Edward Ruscha, Twenty-Six Gasoline Stations. “400 copies printed in April, 1963, by the Cunningham Press, Alhambra, California.”
IT IS PERHAPS UNFAIR to write a review of a book which, by now, is probably completely unavailable. But the book is so curious, and so doomed to oblivion that there is an obligation, of sorts, to document its existence, record its having been here, in the same way, almost, as other pages record and document the ephemeral existence of exhibitions which are mounted, shown, and then broken up forever.
“Twenty-six Gasoline Stations,” is a book consisting of 26 photographs of gasoline stations in various parts of America. There is no text of any kind. Each photograph is carefully captioned with only the most essential information: “Flying A, Kingman, Arizona.” The photographs are not professional—most of them are not even good.

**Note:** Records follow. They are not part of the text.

Relaxed structures: Ag4GaSn

One point defect at a time was put into Ag4GaSn: Ga vacancy; B interstitial. The perfect cell has 24 atoms. Its lattice was held, and the atoms relaxed.

Ag4GaSn (C2/m), relaxed in r2SCAN:
{"group": "C2/m", "cell": {"a": 7.161, "b": 17.59, "c": 4.759, "beta": 131.65}, "sites": [["Ag", "8j", 0.1634, 0.4056, 0.9133], ["Ag", "8j", 0.1732, 0.1701, 0.4233], ["Ga", "4e", 0.25, 0.25, 0], ["Sn", "4i", 0.1982, 0, 0.4481]]}

Ag4GaSn (C2/m), relaxed in PBEsol:
{"group": "C2/m", "cell": {"a": 7.066, "b": 17.385, "c": 4.745, "beta": 132.19}, "sites": [["Ag", "8j", 0.1716, 0.4073, 0.9212], ["Ag", "8j", 0.1789, 0.1698, 0.4291], ["Ga", "4e", 0.25, 0.25, 0], ["Sn", "4i", 0.2026, 0, 0.4533]]}

A neutral Ga vacancy in Ag4GaSn (C2/m), 24-atom cell, relaxed in r2SCAN:
23
Lattice="4.7593 0 -5.3507 4.7593 0 5.3507 -2.3797 -8.7949 -2.6753" pbc="T T T"
Ag 2.385 -7.532 -5.996
Ag 4.717 -6.082 -4.951
Ag 4.762 -2.677 -4.811
Ag 2.382 -6.118 -3.272
Ag 2.331 -2.71 -3.062
Ga 2.38 0 -2.675
Sn -0.016 -4.463 -2.383
Sn 4.771 -4.444 -2.368
Ag -0.002 -7.413 -2.322
Ag 4.759 -7.404 -2.309
Ag 4.76 -1.426 -2.25
Ag 2.379 -7.369 -0.425
Ag 2.38 -1.391 -0.366
Ag 7.141 -1.382 -0.353
Sn 2.368 -4.351 -0.308
Sn 7.155 -4.332 -0.293
Ga 4.759 0 0
Ag 4.808 -6.085 0.387
Ag 4.757 -2.677 0.597
Ag 2.377 -6.117 2.135
Ag 2.422 -2.713 2.276
Ga 2.38 0 2.675
Ag 4.754 -1.263 3.321

A neutral Ga vacancy in Ag4GaSn (C2/m), 24-atom cell, relaxed in PBEsol:
23
Lattice="4.7454 0 -5.2359 4.7454 0 5.2359 -2.3727 -8.6927 -2.618" pbc="T T T"
Ag 2.377 -7.428 -5.83
Ag 4.7 -5.984 -4.869
Ag 4.747 -2.697 -4.756
Ag 2.376 -6.022 -3.151
Ag 2.324 -2.704 -2.975
Ga 2.373 0 -2.618
Sn 4.746 -4.386 -2.352
Ag -0.01 -7.315 -2.287
Ag 4.759 -7.32 -2.284
Sn -0.002 -4.392 -2.346
Ag 4.746 -1.422 -2.223
Ag 2.372 -7.271 -0.395
Sn 2.372 -4.307 -0.266
Sn 7.12 -4.301 -0.272
Ag 2.359 -1.373 -0.334
Ag 7.128 -1.377 -0.331
Ga 4.745 0 0
Ag 4.794 -5.989 0.357
Ag 4.743 -2.671 0.533
Ag 2.371 -5.996 2.138
Ag 2.418 -2.708 2.251
Ga 2.373 0 2.618
Ag 4.741 -1.265 3.212

A neutral B interstitial in Ag4GaSn (C2/m), 24-atom cell, relaxed in r2SCAN:
{"group": "C2", "cell": {"a": 7.161, "b": 17.59, "c": 7.161, "beta": 96.69}, "sites": [["Ag", "4c", 0.0316, 0.6577, 0.7168], ["Ag", "4c", 0.0341, 0.8209, 0.2145], ["Ag", "4c", 0.0398, 0.3184, 0.6997], ["Ag", "4c", 0.0458, 0.1599, 0.2137], ["Ag", "4c", 0.2021, 0.3932, 0.0442], ["Ag", "4c", 0.2044, 0.085, 0.542], ["Ag", "4c", 0.2085, 0.898, 0.5389], ["Ag", "4c", 0.2129, 0.578, 0.0423], ["B", "2a", 0, 0.2734, 0], ["Ga", "4c", 0.2195, 0.7315, 0.0112], ["Ga", "4c", 0.2328, 0.7417, 0.5066], ["Sn", "4c", 0.022, 0.9891, 0.2267], ["Sn", "4c", 0.0239, 0.4898, 0.7223]]}

A neutral B interstitial in Ag4GaSn (C2/m), 24-atom cell, relaxed in PBEsol:
{"group": "C2", "cell": {"a": 7.066, "b": 17.385, "c": 7.066, "beta": 95.63}, "sites": [["Ag", "4c", 0.0284, 0.6572, 0.7181], ["Ag", "4c", 0.0318, 0.8213, 0.2184], ["Ag", "4c", 0.039, 0.3191, 0.7009], ["Ag", "4c", 0.0426, 0.1612, 0.2129], ["Ag", "4c", 0.2046, 0.3929, 0.0401], ["Ag", "4c", 0.206, 0.0844, 0.5381], ["Ag", "4c", 0.2111, 0.8997, 0.5368], ["Ag", "4c", 0.2163, 0.5762, 0.0383], ["B", "2a", 0, 0.2743, 0], ["Ga", "4c", 0.2147, 0.7302, 0.013], ["Ga", "4c", 0.2341, 0.7419, 0.5094], ["Sn", "4c", 0.0217, 0.9892, 0.2272], ["Sn", "4c", 0.0219, 0.4895, 0.7235]]}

Ruscha is a young pop artist whose work, incidentally, does not particularly relate to gasoline stations. “Twenty-six Gasoline Stations” is a pop-art book. Captioned soberly are “reproductions” of 26 works of art. Not quite a joke, the idea is at least as complex as the puns and issues posed by Duchamp’s urinal; we are irritated and annoyed by the act, but feel compel led to resolve the questions it raises. The urinal resolved in favor of Duchamps; for Ruscha and the movement he represents, the issue is still in doubt.